Background/Analysis:

  Variable evaluation may be viewed in Common Lisp as a search through
  a set of environments to find a binding, and then the dereferencing of
  that binding. The environments with which Common Lisp deals are
  Lexical (L), Dynamic (D), and Global (G).

  A SPECIAL declaration for a variable amounts to a request that the
  variable be resolved by searching first the Dynamic and then the Global
  environment (DG).

  As currently described in CLtL, lexical variable reference searches
  only the Lexical environment (L).

  Because undeclared free variables in the interpreter are implicitly 
  declared SPECIAL by most (perhaps all) implementations, this amounts
  to a search of Lexical, Dynamic, and Global (LDG). However, the 
  accompanying warnings in many implementations make it clear that this
  behavior is not intended to be taken seriously.

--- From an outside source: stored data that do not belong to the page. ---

r2SCAN+rVV10 predicts that monoclinic La6P3TeS2 in #12 has an ε′(633 nm) of 4.9 and an ε″(633 nm) of 0.99. DFT-r2SCAN gives tetragonal Sc3Rh4Ge in #123 an ε′(633 nm) of -0.10 and an ε″(633 nm) of 13. DFT-r2SCAN gives rhombohedral Ca4MgNb3N8 in #166 an ε′(633 nm) of 8.5 and an ε″(633 nm) of 2.8. r2SCAN+rVV10 predicts that monoclinic Ba6Pt2NBr3 in #12 has an ε′(633 nm) of 5.8 and an ε″(633 nm) of 0.78. DFT-r2SCAN predicts that hexagonal BaPt3In2 in #191 has an ε′(633 nm) of -9.9 and an ε″(633 nm) of 12. DFT-r2SCAN predicts that LaY2Si4 in Immm has an ε′(633 nm) of -0.77 and an ε″(633 nm) of 17. DFT-r2SCAN gives orthorhombic ScMg5 in #65 an ε′(633 nm) of -11 and an ε″(633 nm) of 21. DFT-r2SCAN predicts that tetragonal MoNi4Pt3 in #139 has an ε′(633 nm) of -15 and an ε″(633 nm) of 33. DFT-r2SCAN gives Ca2PdGa2 in C2/m an ε′(633 nm) of -7.9 and an ε″(633 nm) of 14. DFT-r2SCAN predicts that tetragonal Pt2VGa in #123 has an ε′(633 nm) of 7.7 and an ε″(633 nm) of 23. DFT-r2SCAN predicts that orthorhombic CuAg2Al6 in #71 has an ε′(633 nm) of 2.3 and an ε″(633 nm) of 8.2. DFT-r2SCAN gives orthorhombic SrMg5Zn3 in #63 an ε′(633 nm) of -17 and an ε″(633 nm) of 17.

DFT results

Formula & Space group & System & Theory & Remark & Result \\
\hline
SnCuO2 & P4mm & sheet, 2 layers & PBE+D3(BJ) & doubtful & work function 4.88 eV \\
wurtzite InN & P63mc & (11-20) surface, 9.0 Å film & PBEsol+D3 & - & ionization energy 5.33 eV \\
HfTiCN & P4/mmm & - & PBE & - & lattice constant a 3.135 Å; lattice constant c 4.502 Å \\
NbTiGe$_{4}$ & F222 & - & PBEsol & - & volume 15.7 Å³ per atom \\
Cu$_{3}$InO$_{2}$ (0001) & R-3m & 6.5 Å film & PBE+U+D3(BJ) & - & ionization energy 4.83 eV \\
Ga2PAs & P3m1 & (11-20) surface, 5.9 Å film & PBEsol & - & ionization energy 5.47 eV \\
Sn$_{2}$SSe (1 0 0) & Pmn2$_{1}$ & 8.2 Å film & LDA & - & electron affinity 4.40 eV \\
TaScC$_{2}$ (11-20) & R-3m & 9.5 Å film & PBEsol & - & density of states within about 0.2 eV of the Fermi level 0.285 states/eV per atom \\
Sc$_{2}$InBN$_{4}$ & Cm & - & PBEsol & - & volume 12.3 Å³ per atom \\
HfNbCrN3 & P3m1 & - & MACE-MPA-0 (machine-learned potential) & - & shear modulus (Hill average) 109.9 GPa; Young's modulus (Hill average) 289.9 GPa; elastic constant C11 427.1 GPa; elastic constant C12 209.1 GPa; elastic constant C13 193.1 GPa; elastic constant C33 362.9 GPa \\
GeC & - & neutral carbon-on-germanium antisite in a sheet, 32-atom cell & GFN1-xTB (tight binding) & - & calculated widest gap near the Fermi level 1.705 eV; calculated gap between filled and empty levels 1.705 eV \\
SnGeSTe & Cm & - & PBE & without LO-TO splitting & highest zone-center phonon 194 cm⁻¹ \\
L10 PtPd & - & neutral platinum-on-palladium antisite, 32-atom cell, Pt-rich & optB86b-vdW & doubtful: it includes the strain energy of another functional's geometry & formation energy -0.05 eV \\
PtK$_{2}$C$_{2}$ (11-20) & P-3m1 & 7.6 Å film & PBEsol & - & surface energy 0.43 J/m² \\
TaGe$_{2}$ (0001) & P6$_{2}$22 & 9.0 Å film & PBEsol & - & work function 4.41 eV \\
KO$_{4}$Cl (0 0 1) & Pnma & 10.9 Å film & PBEsol & - & ionization energy 7.43 eV \\
ordered Al$_{0.5}$In$_{0.25}$Ga$_{0.25}$P$_{0.75}$As$_{0.25}$ & Cm, #8 & - & HSE06+D3(BJ) & - & calculated band gap 2.11 eV \\
GaAlN2 & Cm & - & HSE06 & - & calculated widest gap near the Fermi level 4.387 eV; calculated gap between filled and empty levels 4.387 eV \\
W$_{2}$C (0 0 1) & Pbcn & 5.2 Å film & PBEsol & - & surface energy 3.49 J/m² \\
SnGe$_{3}$ & P-4m2 & neutral tin-on-germanium antisite (next to 4 Ge), 32-atom cell, Ge-rich & PBEsol & - & formation energy -0.16 eV \\
cubic K$_{2}$SiF$_{6}$ (1 1 0) & - & 8.6 Å film & PBE & doubtful: it includes the strain energy of another functional's geometry & surface energy 0.35 J/m² \\
RbAsF$_{6}$ (11-20) & R-3 & 11.4 Å film & PBEsol & - & electron affinity 4.20 eV \\
MoWS$_{2}$Se$_{2}$ & Cm & - & r²SCAN & - & hole mass (harmonic mean over directions) 0.731 m_e \\
Nb2Sn2S5Se3 & Cm & - & PET-OMat-S (machine-learned potential) & doubtful: it includes the strain energy of another functional's geometry & formation energy -0.58 eV per atom \\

Computed values

According to RPBE, the (111̄) surface plane of AlCa₂Ir₂ (C2/c) has an adsorption energy of N by RPBE of -0.12 eV.

According to r2SCAN+rVV10, the (010) surface plane of O₈SeSiSm₂ (P1̄) has a surface energy of 0.67 J/m2.

At the HSE06 level, As₉Bi₇O₂₄ (P1) shows a computed band gap with spin-orbit coupling of 3.52 eV.

According to r2SCAN+rVV10, the (112̄0) surface plane of As₂Be₄O (R3̄) has a surface energy of 0.64 J/m2.

According to r2SCAN, CaHfN₂ (R3̄m) has a magnetic moment of 0.00 μB/atom.

According to r2SCAN, the (130) surface of Mg3(SO4)2(SeO4) (Pnma) has an ionization potential of 7.83 eV.

At the r2SCAN level, Se₈Tb₆Th (C2/m) shows a shear modulus of 34 GPa and a Young's modulus of 89 GPa.

At the r2SCAN level, 4H-Au (P6₃/mmc) shows a magnetic moment of 0.00 μB/atom.

According to r2SCAN+rVV10, BiLa₂Pb (Cmcm) has a formation energy of -1.04 eV/atom.

At the r2SCAN+U level, the (100) surface plane of Cr₂Ni₈O₁₁ (P1̄) shows a surface energy of 1.81 J/m2.

According to r2SCAN, Pt₇Ti (I4/mmm) has a magnetic moment of 0.00 μB/atom.

According to HSE06, As₂BaZr (R3̄m) has a computed band gap of 0.00 eV.

According to r2SCAN, the (011̄) surface plane of O₁₃Si₄V₂ (P1) (remark: may be polar) has a surface energy of 1.37 J/m2.

At the r2SCAN+rVV10 level, GaN₃Sr₃ (P2₁/c) shows a volume of 17.1 Å³/atom. Experimentally, GaN3Sr3 (P63/m) has a volume of 19.25 Å³/atom (235 K, diffraction).

According to r2SCAN, Cs2CaCl4 (I4/mmm) has a volume of 35.8 Å³/atom.

According to r2SCAN, Ba₂Ca₂H₅RbS₄Sr₂ (I4/mmm) has a formation energy of -1.44 eV/atom.

At the revTPSS level, C₉Na₂Nb₂Ta₇ (I4/mmm) shows a volume of 12.9 Å³/atom.

At the r2SCAN level, Co₂Hf₂Na₅O₂₄TlV₆ (C2) shows a volume of 13.2 Å³/atom.

At the r2SCAN level, C₄Ta₄W (Pnma) shows a volume of 11.8 Å³/atom.

According to r2SCAN, GaNa₃O₅ (P1̄) has a shear modulus of 20 GPa and a Young's modulus of 52 GPa.

According to r2SCAN, AlO₃Rh (R3̄) has a shear modulus of 122 GPa and a Young's modulus of 315 GPa.

At the HSE06 level, FeNi₂O₆Sb (R3) shows a computed band gap of 3.39 eV.

At the r2SCAN level, the (0001) surface plane of LiO₂Ta (P6₃/mmc) shows a surface energy of 1.14 J/m2.

According to PBEsol, hcp Ir has a density of 22.62 g/cm³, an energy above competing phases of 78 meV/atom and a states at Fermi level of 1.12 per eV per atom. When Ir (fcc, Fm-3m) is measured, the density is 22.56 g/cm³ (293.15 K).

At the a fit to the RPA's screening (on r2SCAN's bands) level, Ba3SrAg8Si4S16 (P-42m) shows an inverse range of the screening of 1.28 Å⁻¹.

According to TASK, ordered In₀.₂Al₀.₈N (I4̄) has a computed band gap of 4.08 eV. Experimentally, In0.2Al0.8N (alloy, P63mc) has a band gap of 4.24 eV (film, along c, 300 K, spectroscopic ellipsometry).

At the r2SCAN+rVV10 level, Bi₂O₁₃V₄ (Cmc2₁) shows a volume of 11.9 Å³/atom.

At the HSE06 level, Bi₅Br₄I₄O₈Y₃ (Cmm2) shows a computed band gap of 3.11 eV.

At the r2SCAN+rVV10 level, CuBe2GaTe4 (Pmn21) shows a density of 5.59 g/cm³, an energy above competing phases of 21 meV/atom and a cohesive energy of 3.49 eV/atom.

According to r2SCAN, CaSbTeY (P4/mmm) has a magnetic moment of 0.00 μB/atom.

According to r2SCAN, CsF₅OTe (P1) has a shear modulus of 6 GPa and a Young's modulus of 16 GPa.

According to DD-RSH-CAM with spin-orbit coupling, Cd3ZnO4 (R32) has a computed band gap of 2.89 eV. Measurements on Cd3ZnO4 (alloy, Fm-3m) find an optical gap of 2.8 eV.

formula; system; method; remark; a_iso(²⁷Al) [MHz]; ²⁷Al anisotropic hyperfine constant b (A∥ = a + 2b) [MHz]
alpha-Al2O3; lanthanum substituting for aluminum (La(Al)), charge +1, spin 1/2, about C1 symmetry, nucleus: Al with 6 O at 1.84 to 1.98 Å, 1.88 Å from the atom with the most spin; PBEsol on HSE06 geometries; the isotropic part lacks core polarization; -7.98; 0.57
wurtzite AlN; nitrogen–hydrogen complex (N(i)–H(i)), charge +1, spin 1/2, about C1 symmetry, nucleus: Al with 4 N at 1.84 to 1.88 Å, 1.86 Å from the atom with the most spin; hybrid DFT (HSE06); the isotropic part lacks core polarization; -22.4; 0.49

Computed values

Calculations on the (111) surface of yttrium tetraboride (P4/mbm, tetragonal) with r2SCAN meta-GGA yield a work function of 3.14 eV. In experiments on YB4 (phase not stated), the work function is 3.2 eV (1530 to 1890 K, Richardson value, powder cathode on Ta after conditioning, thermionic emission).
Calculations on Ba3Mg8Sb(PO4)8 (P-1, triclinic) with r2SCAN0 (remark: the magnetic order is undecided) yield a largest atomic moment of 0.22 μB and a magnetisation of 0.02 T.
With B3LYP, we obtain for La16Bi15GaO48 (R3, rhombohedral) a volume of 20.1 Å³ per atom.
With G0W0@r2SCAN, we obtain for CsHgScTe3 (Cmcm, orthorhombic) a calculated band gap by G0W0 of 1.90 eV.
Calculations on the (001) surface of TaNiSi (Pnma) with the study of adsorption in HSE06+D4 (starting from r2SCAN's structures) yield an adsorption energy of H by HSE06+D4 of -1.22 eV.
Calculations on Ta3GeC (Cmcm, orthorhombic) with r2SCAN meta-GGA yield a formation energy of -0.57 eV per atom.
Calculations on Cd8Si9Sb15 (C2) (no spin) with HSEsol yield a calculated band gap of 0.00 eV.
Calculations on VCrGeC (P-3m1, trigonal) with DFT (PBEsol) yield a net magnetic moment of 0.00 μB per atom.
With HSE06 hybrid DFT, we obtain for ZnZrCl6 (P-31c, trigonal) a calculated least direct gap of 4.64 eV and a calculated band gap with spin-orbit coupling of 4.60 eV.
Calculations on SrAl2Si2 (P-3m1, trigonal) with r2SCAN meta-GGA yield a volume of 22.6 Å³ per atom.
Calculations on Pb2Mn3O8 (C2/m, monoclinic) with r2SCAN+rVV10 yield a barrier to sliding of 20.38 meV/Å² and a barrier to sliding, at the harder gap if there are two of 20.38 meV/Å².
With r2SCAN+rVV10, we obtain for HfAsSe (Immm, orthorhombic) a volume of 19.9 Å³ per atom.
With r2SCAN+rVV10, we obtain for Zr2Be17 (R-3m, rhombohedral) a shear modulus of 152 GPa and a Young's modulus of 329 GPa. In the lab, Zr2Be17 (R-3m) shows a Young's modulus of 310 GPa (266 K).
With r2SCAN meta-GGA, we obtain for Ti5TaB3 (C2/m, monoclinic) a formation energy of -0.30 eV per atom.
Calculations on K3IrO4 (P2/c, monoclinic) with r2SCAN meta-GGA yield a volume of 15.5 Å³ per atom.
Calculations on Ru2Be2Ga (P4/mbm, tetragonal) with r2SCAN meta-GGA yield a volume of 11.0 Å³ per atom.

Computed values

intermetallic Fe3Co (space group C2/m) by DFT-r2SCAN → electronic density of states at the Fermi level N(EF) 0.34 per eV per atom
intermetallic LaIn2Ga2 (space group I4/mmm) by DFT-r2SCAN → electronic density of states at the Fermi level N(EF) 0.40 per eV per atom
Mg10Ag3Ga3 (space group P-62m) by DFT-r2SCAN → electronic density of states at the Fermi level N(EF) 0.24 per eV per atom
Sc2NiGa (space group Fm-3m) by DFT-r2SCAN → electronic density of states at the Fermi level N(EF) 0.57 per eV per atom
intermetallic Sc2Ni2Be (space group C2/c) by DFT-r2SCAN → electronic density of states at the Fermi level N(EF) 0.72 per eV per atom
Ca2Pd5Zn2Ga (space group P4/mbm) by DFT-r2SCAN → electronic density of states at the Fermi level N(EF) 0.30 per eV per atom
intermetallic ZrRhIrCu (space group Pmmm) by DFT-r2SCAN → electronic density of states at the Fermi level N(EF) 0.83 per eV per atom
intermetallic VPd3Cu2 (space group P4/mmm) by DFT-r2SCAN → electronic density of states at the Fermi level N(EF) 0.65 per eV per atom
intermetallic Fe4Rh4Pd5 (space group I4/m) by DFT-r2SCAN → electronic density of states at the Fermi level N(EF) 0.67 per eV per atom
intermetallic Ca6ZnGa (space group I4/mmm) by DFT-r2SCAN → electronic density of states at the Fermi level N(EF) 0.66 per eV per atom
copper cobalt chromium selenide (CuCo2Cr6Se12) (space group C2/m) by DFT-r2SCAN → electronic density of states at the Fermi level N(EF) 0.23 per eV per atom
niobium vanadium copper germanide (NbVCu2Ge4) (space group P4mm) by DFT-r2SCAN → electronic density of states at the Fermi level N(EF) 0.23 per eV per atom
Task: estimate the r2SCAN result for rhombohedral Cu3Mg2P (R-3m, No. 166) (on the lattice of Mg2Cu3As) (remark: without LO-TO splitting).
Answer: highest phonon wavenumber at q = 0 (without LO–TO splitting) 274 cm^-1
First-principles data

LDA gives MoC (P63/mmc) (lattice fixed to that of MoN) (remark: doubtful: the average over energy may be far from the value at the Fermi level itself, and can even change the other way) a density of states within about 0.4 eV of the Fermi level of 0.345 states/eV per atom.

Computed values

- CaCu5-type SrCu₅ [P6/mmm, #191]: PBEsol calculated VBM–CBM gap 0.00 eV
- Sc₂Sb₂SeTe₅ [Cm, #8]: HSE06 calculated VBM–CBM gap 0.21 eV
- monoclinic GaAlO3 [C2/m], (110) surface, 8.7 Å film: HSE06@PBE calculated VBM–CBM gap 4.39 eV [experimental value: GaAlO3 (alloy, R-3c): band gap = 6.45 eV (film, XPS energy-loss onset)]
- NaLiGa₂S₄ [I4̄, #82]: HSE06@PBE calculated VBM–CBM gap 3.86 eV
- Si₂GeO₆ [C222, #21]: r2SCAN calculated VBM–CBM gap 5.36 eV
- MgTe (magnesium telluride) [F4̄3m, #216]: HSE06@PBE calculated VBM–CBM gap 3.10 eV [experimental value: band gap = 3.6 eV]
- Mg2Zn2SiGeO8 [Imm2]: HSE06 calculated VBM–CBM gap 4.44 eV
- FeCl2 [R-3m]: PW91 calculated VBM–CBM gap 0.00 eV
- SiGeC₂O₈ [P1, #1]: HSE06@PBE calculated VBM–CBM gap 6.20 eV
- Nb₂RhGa [Pmmm, #47]: WC calculated VBM–CBM gap 0.00 eV
- Mo2ReS3Se3 [Cm], sheet, 1 layer: rev-vdW-DF2 calculated VBM–CBM gap 0.00 eV
- (112̄0)-oriented ScInAl₂N₄ surface [R3̄m, #166], 7.7 Å film: LAK calculated VBM–CBM gap 0.00 eV
- (001)-oriented γ-lithium aluminum oxide surface, 4.7 Å film: PBEsol+D3 calculated VBM–CBM gap 3.54 eV
- TaNbWSe5S [Cm]: r2SCAN+D3(BJ)-ATM calculated VBM–CBM gap 0.00 eV
- Sn₂Si₆Ge₃C₅ [Imm2, #44]: PBE calculated VBM–CBM gap 0.00 eV
- Ag₃NbS₄ [P4̄3m, #215]: HSE06@PBE calculated VBM–CBM gap 2.85 eV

Calculated properties

Compound & Symmetry & Case & Functional & Result & lab value \\
\hline
Y8Ta8Pt48O & I4mm, #107 & spin-unpolarized & r²SCAN & mass density 17.95 g cm⁻³; atomisation energy per atom 6.56 eV per atom; electronic DOS g(EF) 0.13 per eV per atom & - \\
Sm2MnTiO6 & P2_1/c, #14 & - & r2SCAN+U & mass density 6.82 g cm⁻³; signed distance to the hull of all other phases (positive above) -10 meV/atom & - \\
Ni6SnSi & P4/mmm, #123 & - & r²SCAN & mass density 9.03 g cm⁻³; signed distance to the hull of all other phases (positive above) 15 meV/atom; atomisation energy per atom 4.75 eV per atom; electronic DOS g(EF) 0.48 per eV per atom & - \\
Sc3AlTiGe3O14 & R-3m, #166 & spin-unpolarized & r²SCAN & mass density 4.98 g cm⁻³; atomisation energy per atom 6.06 eV per atom & - \\
Th3N4 & R-3m & - & r²SCAN & mass density 10.50 g cm⁻³; signed distance to the hull of all other phases (positive above) -234 meV/atom; atomisation energy per atom 7.12 eV per atom & density = 10400 kg/m³, or 10.4 g/cm³ (hexagonal) \\
MgZnSe2 & Pmn2_1, #31 & - & r2SCAN+rVV10 & mass density 4.25 g cm⁻³; signed distance to the hull of all other phases (positive above) 25 meV/atom; atomisation energy per atom 3.35 eV per atom & - \\
CsFeF3 & C2/c & - & r2SCAN+U & mass density 5.00 g cm⁻³; signed distance to the hull of all other phases (positive above) -18 meV/atom & - \\
BaLaO & P4/nmm & - & PBEsol & mass density 4.42 g cm⁻³; signed distance to the hull of all other phases (positive above) 111 meV/atom; electronic DOS g(EF) 0.77 per eV per atom & - \\
ZnInAsTe & Pmn2_1, #31 & - & r²SCAN & mass density 5.57 g cm⁻³; signed distance to the hull of all other phases (positive above) 8 meV/atom; atomisation energy per atom 2.72 eV per atom & - \\
ThCCl & C2/m, #12 & - & r2SCAN+rVV10 & mass density 7.14 g cm⁻³; signed distance to the hull of all other phases (positive above) -74 meV/atom; atomisation energy per atom 6.61 eV per atom; electronic DOS g(EF) 0.37 per eV per atom & - \\
dysprosium orthoferrite & Pnma, #62 & - & r2SCAN+U & mass density 7.87 g cm⁻³; signed distance to the hull of all other phases (positive above) -19 meV/atom & density = 7.82 g/cm³ (perovskite, from unit-cell volume) \\
MgPt2Ga2 & Pmmn & - & r²SCAN & mass density 11.01 g cm⁻³; signed distance to the hull of all other phases (positive above) 22 meV/atom; atomisation energy per atom 4.47 eV per atom; electronic DOS g(EF) 0.32 per eV per atom & - \\
Zn2GeO4 & P4122 & - & r²SCAN & mass density 6.11 g cm⁻³; signed distance to the hull of all other phases (positive above) -29 meV/atom; atomisation energy per atom 4.35 eV per atom & Zn2GeO4 (hexagonal, R-3): density = 4.82 g/cm³ \\
Zn35MnO36 & P3m1 & - & r²SCAN & mass density 5.68 g cm⁻³; signed distance to the hull of all other phases (positive above) 2 meV/atom; atomisation energy per atom 3.82 eV per atom & - \\
TlSeS2 & P1, #1 & - & vdW-DF3-opt2 & mass density 5.18 g cm⁻³; signed distance to the hull of all other phases (positive above) 61 meV/atom & - \\
ThRu2Ge2 & I4/mmm, #139 & - & r²SCAN & mass density 10.55 g cm⁻³; signed distance to the hull of all other phases (positive above) -66 meV/atom; atomisation energy per atom 5.99 eV per atom; electronic DOS g(EF) 0.45 per eV per atom & - \\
Calculated properties

Q: What does DFT-r2SCAN give for the (110) surface of La3InB (space group Pm-3m) (ending in half a plane of La over LaInB)?
A: The γ_surf is 0.79 J/m2.

Q: What does DFT-r2SCAN give for the (101) surface of Ba2MnZn2As2O2 (space group I4/mmm) (ending in half a plane of MnO over As)?
A: The γ_surf is 0.80 J/m2.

First-principles data

compound, symmetry, system, functional, remark, ΔE_sub [eV]
ordered NbAs0.5P0.5, "C2, #5", "Hf at the Nb position (HfNb) (site 5 of 5), 1 out of 16", HSE06, doubtful: it includes the strain energy of another functional's geometry, -0.2
Hf3VS8, P2/m, "Nb substituting for Hf (site 1 of 3), 1 in 6", PET-OMat-S (machine-learned potential), doubtful: it includes the strain energy of another functional's geometry, 2.0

crystal	space group	functional	result
triclinic C₂₁H₁₅N₃O	P1̄, No. 2	r2SCAN+rVV10	electron mass (at 2° from a) 6.8 m_e
monoclinic C₈H₈N₄O₂S	Cc, No. 9	r2SCAN+rVV10	electron mass (along c) 3.2 m_e; electron mass (along b) 9.2 m_e; electron mass (normal to the bc plane) 27 m_e
monoclinic RbAuSiS₃	C2/m, No. 12	r2SCAN+rVV10	electron mass (along b) 0.20 m_e; electron mass (along c) 0.47 m_e; electron mass (normal to the bc plane) 2.1 m_e
MgTeCl6	C2/m	r2SCAN+rVV10	electron mass (along [101]) 0.40 m_e; electron mass (along [10−1]) 2.3 m_e; electron mass (along b) 6.8 m_e
monoclinic Ga₂AlTe₃	C2/m, No. 12	r2SCAN+rVV10	electron mass (along b) 0.21 m_e; electron mass (at 5° from a) 0.37 m_e; electron mass (at 5° from the normal to the ab plane) 0.51 m_e
rhombohedral TlRh(CO₃)₂	R3̄, No. 148	DFT-r2SCAN	electron mass (in the ab plane) 4.4 m_e; electron mass (along c) 34 m_e
tetragonal Cs₂AmF₈	I4/mmm, No. 139	DFT-r2SCAN	electron mass (in the ab plane) 27 m_e; electron mass (along c) 19 m_e
C14H18N2O4S	P-1	r2SCAN+rVV10	electron mass (at 6° from the normal to the bc plane) 3.6 m_e; electron mass (at 5° from [011]) 6.7 m_e; electron mass (at 16° from [01−1]) 8.2 m_e
orthorhombic Sn(CH₃)₂(SCN)₂	Pmmn, No. 59	r2SCAN+rVV10	electron mass (along c) 0.81 m_e; electron mass (along b) 1.2 m_e; electron mass (along a) 7.8 m_e
monoclinic Ca₂LaPaBi₄	P2/m, No. 10	r2SCAN+rVV10	electron mass (along b) 2.1 m_e; electron mass (at 6° from [101]) 2.8 m_e; electron mass (at 5° from [10−1]) 14 m_e
Li8PuS6	R-3	DFT-r2SCAN	electron mass (in the ab plane) 12 m_e
monoclinic nickel(II) aluminate (NiAl₂O₄)	Cm, No. 8	r2SCAN+U	electron mass (along b) 6.9 m_e
monoclinic KLuGeS₃	P2₁/m, No. 11	r2SCAN+rVV10	electron mass (along b) 0.18 m_e; electron mass (at 13° from a) 4.5 m_e; electron mass (at 13° from the normal to the ab plane) 14 m_e
monoclinic BaAgBr₃	C2/m, No. 12	r2SCAN+rVV10	electron mass (at 9° from [101]) 0.31 m_e; electron mass (across that direction) 0.40 m_e
triclinic C₁₅H₉ClN₄O	P1̄, No. 2	r2SCAN+rVV10	electron mass (at 18° from the normal to the ab plane) 6.0 m_e
monoclinic K₂MgUS₄	P2/m, No. 10	r2SCAN+rVV10	electron mass (at 2° from a) 2.1 m_e; electron mass (along b) 2.5 m_e
LiSrAs	Pnma	DFT-r2SCAN	electron mass (along b) 0.23 m_e; electron mass (along a) 0.91 m_e; electron mass (along c) 1.3 m_e
monoclinic C₈H₁₀K₄O₁₃	C2, No. 5	r2SCAN+rVV10	electron mass (at 9° from c) 6.4 m_e; electron mass (along b) 10 m_e; electron mass (at 9° from the normal to the bc plane) 20 m_e
trigonal MnPt₂O₆	P3̄1m, No. 162	DFT-r2SCAN	electron mass (in the ab plane) 1.5 m_e; electron mass (along c) 0.67 m_e
monoclinic C₂₆H₃₂N₂O₁₃	C2, No. 5	r2SCAN+rVV10	electron mass (along b) 0.96 m_e; electron mass (along a) 7.4 m_e
hexagonal caesium auride oxide (Cs₃AuO)	P6₃/mmc, No. 194	r2SCAN+rVV10	electron mass (in the ab plane) 0.39 m_e; electron mass (along c) 1.6 m_e
orthorhombic Sr₂(PO₄)Cl	Pbcm, No. 57	DFT-r2SCAN	electron mass (along a) 0.47 m_e; electron mass (along b) 0.50 m_e; electron mass (along c) 0.56 m_e
hydroboracite (CaMgB₆O₈(OH)₆·3H₂O)	-	DFT-r2SCAN	electron mass (at 13° from the normal to the ab plane) 0.57 m_e; electron mass (across that direction) 0.61 m_e
monoclinic Ag₂F₅	C2/m, No. 12	DFT-r2SCAN	electron mass (at 5° from a) 0.70 m_e; electron mass (at 5° from the normal to the ab plane) 2.4 m_e; electron mass (along b) 15 m_e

crystal	symmetry	theory	mean Li–neighbor distance (6 nearest neighbors) [angstrom]	mean Na–neighbor distance (6 nearest neighbors) [angstrom]
Na2LiCo3O6	C2/m, no. 12	GGA-PBEsol	2.224	2.260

  Constants are looked up solely in the Global environment (G). They
  have other properties as well, of course.

  In the Scheme language, the default lookup is first Lexical, then
  Global (LG). Providing compatibility for Scheme code is, and more
  generally for a Scheme working style is therefore difficult because
  Common Lisp does not provide the LG search style.

  The issue of whether a variable can be assigned is orthogonal.

  The issue of whether a variable can be bound and, if it can be, which
  environment is used for the new binding is orthogonal.

Proposal (PROCLAIM-LEXICAL:LG):

  Provide a new declaration (and proclamation) called LEXICAL which implies
  LG lookup. That is, variables declared LEXICAL would be looked up first
  in the lexical environment (L) and then in the global environment (G)
  if not found in the lexical.

  Clarify that a dynamic binding of a variable creates a new binding
  in the dynamic environment (D) leaving the global environment (G)
  unaffected.

  Clarify that special variable access does DG lookup.  That is, 
  variables declared SPECIAL would be looked up first in the dynamic
  environment (D) and then in the global environment (G) if not found
  in the dynamic one. Further clarify that SYMBOL-VALUE does DG lookup.

  Define that a lexical binding of a variable creates a new binding
  in the lexical environment (L), leaving the global environment (G)
  and the dynamic environment (D) unaffected.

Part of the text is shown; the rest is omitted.